◆ Task details:
When you reach the line containing "Se 8.961 8.82 7.943" in the records below, start copying exactly, and stop once you have copied the line containing "Se 2.501 8.008 10.633".

*** Block opens ***

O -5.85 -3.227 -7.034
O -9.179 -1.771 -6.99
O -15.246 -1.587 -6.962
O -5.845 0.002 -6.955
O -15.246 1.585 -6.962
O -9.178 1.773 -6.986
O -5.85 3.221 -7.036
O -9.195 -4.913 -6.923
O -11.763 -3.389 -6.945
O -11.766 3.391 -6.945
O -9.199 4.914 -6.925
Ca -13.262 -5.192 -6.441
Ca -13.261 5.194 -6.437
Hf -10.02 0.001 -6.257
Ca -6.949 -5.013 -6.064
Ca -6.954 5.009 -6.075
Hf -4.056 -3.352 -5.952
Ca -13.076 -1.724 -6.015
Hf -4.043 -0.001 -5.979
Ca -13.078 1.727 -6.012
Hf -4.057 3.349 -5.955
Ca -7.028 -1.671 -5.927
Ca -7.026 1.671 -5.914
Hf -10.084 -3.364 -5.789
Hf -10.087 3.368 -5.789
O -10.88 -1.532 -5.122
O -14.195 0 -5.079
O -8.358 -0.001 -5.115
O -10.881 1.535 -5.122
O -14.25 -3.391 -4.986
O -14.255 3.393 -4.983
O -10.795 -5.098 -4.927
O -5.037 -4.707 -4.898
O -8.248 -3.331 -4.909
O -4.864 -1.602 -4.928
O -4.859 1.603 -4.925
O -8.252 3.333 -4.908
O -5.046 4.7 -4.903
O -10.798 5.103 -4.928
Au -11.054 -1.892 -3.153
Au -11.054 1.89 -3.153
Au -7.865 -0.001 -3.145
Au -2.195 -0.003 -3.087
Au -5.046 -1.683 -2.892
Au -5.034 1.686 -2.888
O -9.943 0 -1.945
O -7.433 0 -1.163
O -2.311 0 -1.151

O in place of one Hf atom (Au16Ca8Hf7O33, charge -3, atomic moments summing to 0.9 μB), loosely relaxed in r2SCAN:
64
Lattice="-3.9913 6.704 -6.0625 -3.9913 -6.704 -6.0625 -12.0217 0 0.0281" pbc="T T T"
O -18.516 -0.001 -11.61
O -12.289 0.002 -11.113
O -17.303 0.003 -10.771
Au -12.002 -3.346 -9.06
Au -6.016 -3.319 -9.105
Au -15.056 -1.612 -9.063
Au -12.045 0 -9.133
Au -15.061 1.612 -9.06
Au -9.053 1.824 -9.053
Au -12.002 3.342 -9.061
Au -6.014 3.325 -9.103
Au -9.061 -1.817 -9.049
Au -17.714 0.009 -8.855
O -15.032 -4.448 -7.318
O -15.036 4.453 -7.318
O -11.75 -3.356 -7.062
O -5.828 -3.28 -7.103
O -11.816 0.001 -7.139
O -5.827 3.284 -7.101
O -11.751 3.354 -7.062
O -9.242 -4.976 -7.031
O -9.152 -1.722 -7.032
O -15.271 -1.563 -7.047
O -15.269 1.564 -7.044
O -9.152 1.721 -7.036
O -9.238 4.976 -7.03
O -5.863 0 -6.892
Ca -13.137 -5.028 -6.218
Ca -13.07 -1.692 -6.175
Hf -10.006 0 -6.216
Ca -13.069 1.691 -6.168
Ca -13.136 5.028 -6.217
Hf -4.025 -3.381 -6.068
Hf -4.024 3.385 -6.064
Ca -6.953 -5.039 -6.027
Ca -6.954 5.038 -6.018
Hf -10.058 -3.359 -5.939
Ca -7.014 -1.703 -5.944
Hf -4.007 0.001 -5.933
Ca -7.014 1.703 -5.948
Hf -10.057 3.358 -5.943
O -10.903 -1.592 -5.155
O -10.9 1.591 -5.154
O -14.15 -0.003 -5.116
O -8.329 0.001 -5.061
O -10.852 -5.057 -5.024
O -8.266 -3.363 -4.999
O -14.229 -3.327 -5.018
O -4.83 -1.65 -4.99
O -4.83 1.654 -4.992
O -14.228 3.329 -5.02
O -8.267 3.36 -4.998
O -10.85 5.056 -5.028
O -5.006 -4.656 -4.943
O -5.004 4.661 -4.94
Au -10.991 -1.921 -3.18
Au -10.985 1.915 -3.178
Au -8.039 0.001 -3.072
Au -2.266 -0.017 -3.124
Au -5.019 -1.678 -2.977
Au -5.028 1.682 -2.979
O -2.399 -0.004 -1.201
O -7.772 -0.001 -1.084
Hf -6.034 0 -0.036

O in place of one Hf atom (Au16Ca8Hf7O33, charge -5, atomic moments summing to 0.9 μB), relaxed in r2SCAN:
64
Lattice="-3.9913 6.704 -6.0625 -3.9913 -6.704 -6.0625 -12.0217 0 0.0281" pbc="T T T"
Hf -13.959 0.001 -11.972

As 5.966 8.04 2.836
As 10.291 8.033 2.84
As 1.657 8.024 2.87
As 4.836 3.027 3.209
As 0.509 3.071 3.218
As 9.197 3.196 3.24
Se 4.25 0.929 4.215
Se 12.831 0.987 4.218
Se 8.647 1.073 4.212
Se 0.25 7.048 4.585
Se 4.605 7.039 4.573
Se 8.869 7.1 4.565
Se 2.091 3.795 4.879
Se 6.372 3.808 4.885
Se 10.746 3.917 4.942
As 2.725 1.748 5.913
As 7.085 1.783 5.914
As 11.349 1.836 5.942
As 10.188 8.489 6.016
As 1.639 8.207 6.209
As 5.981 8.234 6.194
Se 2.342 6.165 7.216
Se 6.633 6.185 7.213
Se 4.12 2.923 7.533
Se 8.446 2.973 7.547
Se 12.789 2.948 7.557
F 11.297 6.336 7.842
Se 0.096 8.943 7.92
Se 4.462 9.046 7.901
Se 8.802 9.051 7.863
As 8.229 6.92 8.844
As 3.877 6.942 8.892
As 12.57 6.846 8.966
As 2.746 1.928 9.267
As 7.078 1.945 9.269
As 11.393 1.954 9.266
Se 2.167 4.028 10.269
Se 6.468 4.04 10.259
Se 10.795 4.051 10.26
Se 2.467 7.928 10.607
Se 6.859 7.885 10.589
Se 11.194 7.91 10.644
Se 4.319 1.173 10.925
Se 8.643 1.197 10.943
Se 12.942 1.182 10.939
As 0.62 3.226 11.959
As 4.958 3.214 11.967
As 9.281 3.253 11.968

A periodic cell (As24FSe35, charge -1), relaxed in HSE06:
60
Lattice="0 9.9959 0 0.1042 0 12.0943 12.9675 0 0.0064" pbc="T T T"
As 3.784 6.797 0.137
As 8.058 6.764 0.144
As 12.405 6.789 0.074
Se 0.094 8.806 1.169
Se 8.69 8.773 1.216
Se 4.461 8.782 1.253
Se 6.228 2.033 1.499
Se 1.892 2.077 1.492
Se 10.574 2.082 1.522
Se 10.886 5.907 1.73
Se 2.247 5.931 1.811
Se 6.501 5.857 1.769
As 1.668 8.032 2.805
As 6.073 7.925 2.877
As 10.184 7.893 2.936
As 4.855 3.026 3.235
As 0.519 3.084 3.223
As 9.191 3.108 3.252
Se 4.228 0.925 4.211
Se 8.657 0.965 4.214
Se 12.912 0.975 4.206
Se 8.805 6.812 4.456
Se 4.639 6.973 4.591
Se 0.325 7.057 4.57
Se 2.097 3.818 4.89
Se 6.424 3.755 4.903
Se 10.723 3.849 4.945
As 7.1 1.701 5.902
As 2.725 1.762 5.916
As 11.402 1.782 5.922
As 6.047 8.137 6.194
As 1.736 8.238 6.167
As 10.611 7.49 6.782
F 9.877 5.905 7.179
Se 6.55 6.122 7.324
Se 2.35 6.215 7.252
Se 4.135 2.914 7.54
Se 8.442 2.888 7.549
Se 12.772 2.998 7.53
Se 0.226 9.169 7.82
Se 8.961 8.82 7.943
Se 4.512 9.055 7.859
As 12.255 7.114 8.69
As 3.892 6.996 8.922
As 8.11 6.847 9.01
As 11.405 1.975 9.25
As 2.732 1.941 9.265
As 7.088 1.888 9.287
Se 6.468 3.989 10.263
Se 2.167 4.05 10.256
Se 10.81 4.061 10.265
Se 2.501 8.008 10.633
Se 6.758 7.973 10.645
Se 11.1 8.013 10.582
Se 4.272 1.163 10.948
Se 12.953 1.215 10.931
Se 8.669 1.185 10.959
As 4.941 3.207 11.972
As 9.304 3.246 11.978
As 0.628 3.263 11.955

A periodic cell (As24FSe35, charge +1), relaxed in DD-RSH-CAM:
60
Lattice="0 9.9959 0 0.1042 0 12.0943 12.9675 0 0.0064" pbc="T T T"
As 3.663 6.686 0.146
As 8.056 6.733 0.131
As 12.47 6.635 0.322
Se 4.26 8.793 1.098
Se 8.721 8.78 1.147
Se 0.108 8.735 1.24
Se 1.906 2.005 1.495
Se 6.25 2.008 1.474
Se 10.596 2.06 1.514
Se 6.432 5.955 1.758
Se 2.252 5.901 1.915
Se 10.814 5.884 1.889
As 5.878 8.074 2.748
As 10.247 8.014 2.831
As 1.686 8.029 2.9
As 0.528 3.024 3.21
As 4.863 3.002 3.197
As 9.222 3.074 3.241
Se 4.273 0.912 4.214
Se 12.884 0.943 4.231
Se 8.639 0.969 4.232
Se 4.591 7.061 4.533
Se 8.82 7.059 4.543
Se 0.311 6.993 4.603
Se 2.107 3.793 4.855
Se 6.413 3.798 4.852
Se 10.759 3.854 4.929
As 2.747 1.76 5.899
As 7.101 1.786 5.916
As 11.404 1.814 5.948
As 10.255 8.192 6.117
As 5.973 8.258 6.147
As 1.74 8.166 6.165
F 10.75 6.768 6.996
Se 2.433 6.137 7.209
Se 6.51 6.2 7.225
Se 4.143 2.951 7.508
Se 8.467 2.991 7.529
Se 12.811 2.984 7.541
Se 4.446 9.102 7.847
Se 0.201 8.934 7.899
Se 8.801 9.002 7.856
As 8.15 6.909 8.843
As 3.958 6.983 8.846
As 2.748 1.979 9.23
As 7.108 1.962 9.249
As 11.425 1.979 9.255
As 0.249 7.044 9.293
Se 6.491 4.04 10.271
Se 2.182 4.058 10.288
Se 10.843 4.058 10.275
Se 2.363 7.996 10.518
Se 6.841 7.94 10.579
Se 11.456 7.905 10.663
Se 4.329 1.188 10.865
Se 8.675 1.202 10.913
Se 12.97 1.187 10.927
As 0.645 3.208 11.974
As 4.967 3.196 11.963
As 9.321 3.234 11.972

*** Block closes ***

◆ Exercise solution:
Se 8.961 8.82 7.943
Se 4.512 9.055 7.859
As 12.255 7.114 8.69
As 3.892 6.996 8.922
As 8.11 6.847 9.01
As 11.405 1.975 9.25
As 2.732 1.941 9.265
As 7.088 1.888 9.287
Se 6.468 3.989 10.263
Se 2.167 4.05 10.256
Se 10.81 4.061 10.265
Se 2.501 8.008 10.633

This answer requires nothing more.